Task details:
Below are some records; reproduce every one of them exactly.

-=-=-=-=-

Within r2SCAN, C1 Nb1 Si1 W1 (R3m) is found to have a V/N of 13.6 Å3/atom.
Ba2 O6 Pb1 Zr1 (P4/mmm) (pressure: 2.5 GPa) was studied in PET-OMAD-S (machine-learned potential), where its V/N equals 14.9 Å3/atom.
IrPtGeSi (Pm) (+0.5% biaxial strain in the (010) plane) was studied in PET-OMat-S (machine-learned potential), where its V/N equals 15.7 Å3/atom.
Within PBE, Ge1 O8 Sn3 (Immm) is found to have a V/N of 11.8 Å3/atom.
Mo1 S8 V1 W2 (Pmm2) (-2% [001] uniaxial strain) was studied in PBE+D3(BJ), where its V/N equals 16.8 Å3/atom.
BST50 (BaSrTi2O6) (I4mm) was studied in PBEsol, where its V/N equals 12.3 Å3/atom.
Within LDA, Al3 In1 (Pm-3m) (-0.75% equibiaxial strain in (111)) is found to have a V/N of 18.0 Å3/atom.
Within PBEsol, wurtzite cadmium sulphide (P6_3mc) is found to have a V/N of 24.8 Å3/atom. In experiments on CdS (P63mc), the volume is 25.12 Å³/atom (diffraction).
Within revTPSS, PbTiO2Se (Pmm2) is found to have a V/N of 17.7 Å3/atom.
Within r2SCAN, NaSnP (P63mc) is found to have a V/N of 25.6 Å3/atom.
Within PET-OMat-S (machine-learned potential), Pb4 S1 Se2 Te1 (R3m) is found to have a V/N of 30.5 Å3/atom.
Within WC, zincblende aluminium phosphide (pressure: 3 GPa) is found to have a V/N of 20.1 Å3/atom.
Within EAM (force field), palladium (Pd) (Fm-3m) is found to have a V/N of 14.7 Å3/atom. Experimentally, it has a volume of 14.71 Å³/atom (diffraction).
Within CHGNet 0.3.0 (machine-learned potential), tetragonal SrC2 (I4/mmm) is found to have a V/N of 19.2 Å3/atom. In the lab, it shows a volume of 19.09 Å³/atom (diffraction).
Ag1 Al1 S1 Se1 (R3m) (+3% equibiaxial strain in (0001)) was studied in r2SCAN+D3(BJ), where its V/N equals 23.7 Å3/atom.
Within r2SCAN, CuAu-ordered AlGaAs2 (-0.5% [100] uniaxial strain) is found to have a V/N of 22.8 Å3/atom.
Fe1 Se4 Ta1 (P-6m2) (nonmagnetic calculation) was studied in r2SCAN+rVV10, where its V/N equals 20.3 Å3/atom.
yttrium niobate (YNbO4) (P-4m2) was studied in PBE, where its V/N equals 11.7 Å3/atom. Experimentally, YNbO4 (C2/c) has a volume of 12.36 Å³/atom (diffraction).
Within PBEsol, BTO (BaTiO3) (C222_1) is found to have a V/N of 13.0 Å3/atom. When BaTiO3 (R3m) is measured, the volume is 12.84 Å³/atom (diffraction).
Within PBEsol, CaCu5-type lanthanum pentanickel (P6/mmm) is found to have a V/N of 13.7 Å3/atom. As measured, it has a volume of 14.42 Å³/atom (diffraction).
Within PBE, InGaPAs (I212121) is found to have a V/N of 25.4 Å3/atom.
Co2 Cu1 (P-3m1) was studied in MEAM (force field), where its V/N equals 11.4 Å3/atom.
LiBaH3 (Pm-3m) was studied in PBE, where its V/N equals 13.1 Å3/atom.
Within PET-OMat-S (machine-learned potential), hcp cobalt (P6_3/mmc) is found to have a V/N of 10.8 Å3/atom. As measured, it has a volume of 11.08 Å³/atom (diffraction).
Within MACE-MPA-0 (machine-learned potential), rocksalt strontium selenide is found to have a V/N of 31.2 Å3/atom. Experiment gives SrSe (Fm-3m) a volume of 30.23 Å³/atom (diffraction).
Within r2SCAN, CaFe2Si4O12 (C2) (remark: not the ground state) is found to have a V/N of 11.3 Å3/atom.
Hf1 O6 Sn1 Sr2 (I4/m) was studied in SevenNet-0+D3(BJ) (machine-learned potential), where its V/N equals 13.6 Å3/atom.
Within PET-OMAD-S (machine-learned potential), Al5 As2 Ga1 N4 (P3m1) is found to have a V/N of 14.0 Å3/atom.
Within PBEsol, InGaAlSb3 (P3m1) is found to have a V/N of 30.7 Å3/atom.
Within PBE, Al1 Co2 Ni1 (Pmmm) is found to have a V/N of 11.4 Å3/atom.
Ag5 Cu1 Sn2 (Pmm2) (-2% equibiaxial strain in (100)) was studied in PET-OMAD-S (machine-learned potential), where its V/N equals 17.1 Å3/atom.
Ag1 W3 (P2/m) was studied in MACE-MPA-0 (machine-learned potential), where its V/N equals 16.1 Å3/atom.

-=-=-=-=-

Response below:
Within r2SCAN, C1 Nb1 Si1 W1 (R3m) is found to have a V/N of 13.6 Å3/atom.
Ba2 O6 Pb1 Zr1 (P4/mmm) (pressure: 2.5 GPa) was studied in PET-OMAD-S (machine-learned potential), where its V/N equals 14.9 Å3/atom.
IrPtGeSi (Pm) (+0.5% biaxial strain in the (010) plane) was studied in PET-OMat-S (machine-learned potential), where its V/N equals 15.7 Å3/atom.
Within PBE, Ge1 O8 Sn3 (Immm) is found to have a V/N of 11.8 Å3/atom.
Mo1 S8 V1 W2 (Pmm2) (-2% [001] uniaxial strain) was studied in PBE+D3(BJ), where its V/N equals 16.8 Å3/atom.
BST50 (BaSrTi2O6) (I4mm) was studied in PBEsol, where its V/N equals 12.3 Å3/atom.
Within LDA, Al3 In1 (Pm-3m) (-0.75% equibiaxial strain in (111)) is found to have a V/N of 18.0 Å3/atom.
Within PBEsol, wurtzite cadmium sulphide (P6_3mc) is found to have a V/N of 24.8 Å3/atom. In experiments on CdS (P63mc), the volume is 25.12 Å³/atom (diffraction).
Within revTPSS, PbTiO2Se (Pmm2) is found to have a V/N of 17.7 Å3/atom.
Within r2SCAN, NaSnP (P63mc) is found to have a V/N of 25.6 Å3/atom.
Within PET-OMat-S (machine-learned potential), Pb4 S1 Se2 Te1 (R3m) is found to have a V/N of 30.5 Å3/atom.
Within WC, zincblende aluminium phosphide (pressure: 3 GPa) is found to have a V/N of 20.1 Å3/atom.
Within EAM (force field), palladium (Pd) (Fm-3m) is found to have a V/N of 14.7 Å3/atom. Experimentally, it has a volume of 14.71 Å³/atom (diffraction).
Within CHGNet 0.3.0 (machine-learned potential), tetragonal SrC2 (I4/mmm) is found to have a V/N of 19.2 Å3/atom. In the lab, it shows a volume of 19.09 Å³/atom (diffraction).
Ag1 Al1 S1 Se1 (R3m) (+3% equibiaxial strain in (0001)) was studied in r2SCAN+D3(BJ), where its V/N equals 23.7 Å3/atom.
Within r2SCAN, CuAu-ordered AlGaAs2 (-0.5% [100] uniaxial strain) is found to have a V/N of 22.8 Å3/atom.
Fe1 Se4 Ta1 (P-6m2) (nonmagnetic calculation) was studied in r2SCAN+rVV10, where its V/N equals 20.3 Å3/atom.
yttrium niobate (YNbO4) (P-4m2) was studied in PBE, where its V/N equals 11.7 Å3/atom. Experimentally, YNbO4 (C2/c) has a volume of 12.36 Å³/atom (diffraction).
Within PBEsol, BTO (BaTiO3) (C222_1) is found to have a V/N of 13.0 Å3/atom. When BaTiO3 (R3m) is measured, the volume is 12.84 Å³/atom (diffraction).
Within PBEsol, CaCu5-type lanthanum pentanickel (P6/mmm) is found to have a V/N of 13.7 Å3/atom. As measured, it has a volume of 14.42 Å³/atom (diffraction).
Within PBE, InGaPAs (I212121) is found to have a V/N of 25.4 Å3/atom.
Co2 Cu1 (P-3m1) was studied in MEAM (force field), where its V/N equals 11.4 Å3/atom.
LiBaH3 (Pm-3m) was studied in PBE, where its V/N equals 13.1 Å3/atom.
Within PET-OMat-S (machine-learned potential), hcp cobalt (P6_3/mmc) is found to have a V/N of 10.8 Å3/atom. As measured, it has a volume of 11.08 Å³/atom (diffraction).
Within MACE-MPA-0 (machine-learned potential), rocksalt strontium selenide is found to have a V/N of 31.2 Å3/atom. Experiment gives SrSe (Fm-3m) a volume of 30.23 Å³/atom (diffraction).
Within r2SCAN, CaFe2Si4O12 (C2) (remark: not the ground state) is found to have a V/N of 11.3 Å3/atom.
Hf1 O6 Sn1 Sr2 (I4/m) was studied in SevenNet-0+D3(BJ) (machine-learned potential), where its V/N equals 13.6 Å3/atom.
Within PET-OMAD-S (machine-learned potential), Al5 As2 Ga1 N4 (P3m1) is found to have a V/N of 14.0 Å3/atom.
Within PBEsol, InGaAlSb3 (P3m1) is found to have a V/N of 30.7 Å3/atom.
Within PBE, Al1 Co2 Ni1 (Pmmm) is found to have a V/N of 11.4 Å3/atom.
Ag5 Cu1 Sn2 (Pmm2) (-2% equibiaxial strain in (100)) was studied in PET-OMAD-S (machine-learned potential), where its V/N equals 17.1 Å3/atom.
Ag1 W3 (P2/m) was studied in MACE-MPA-0 (machine-learned potential), where its V/N equals 16.1 Å3/atom.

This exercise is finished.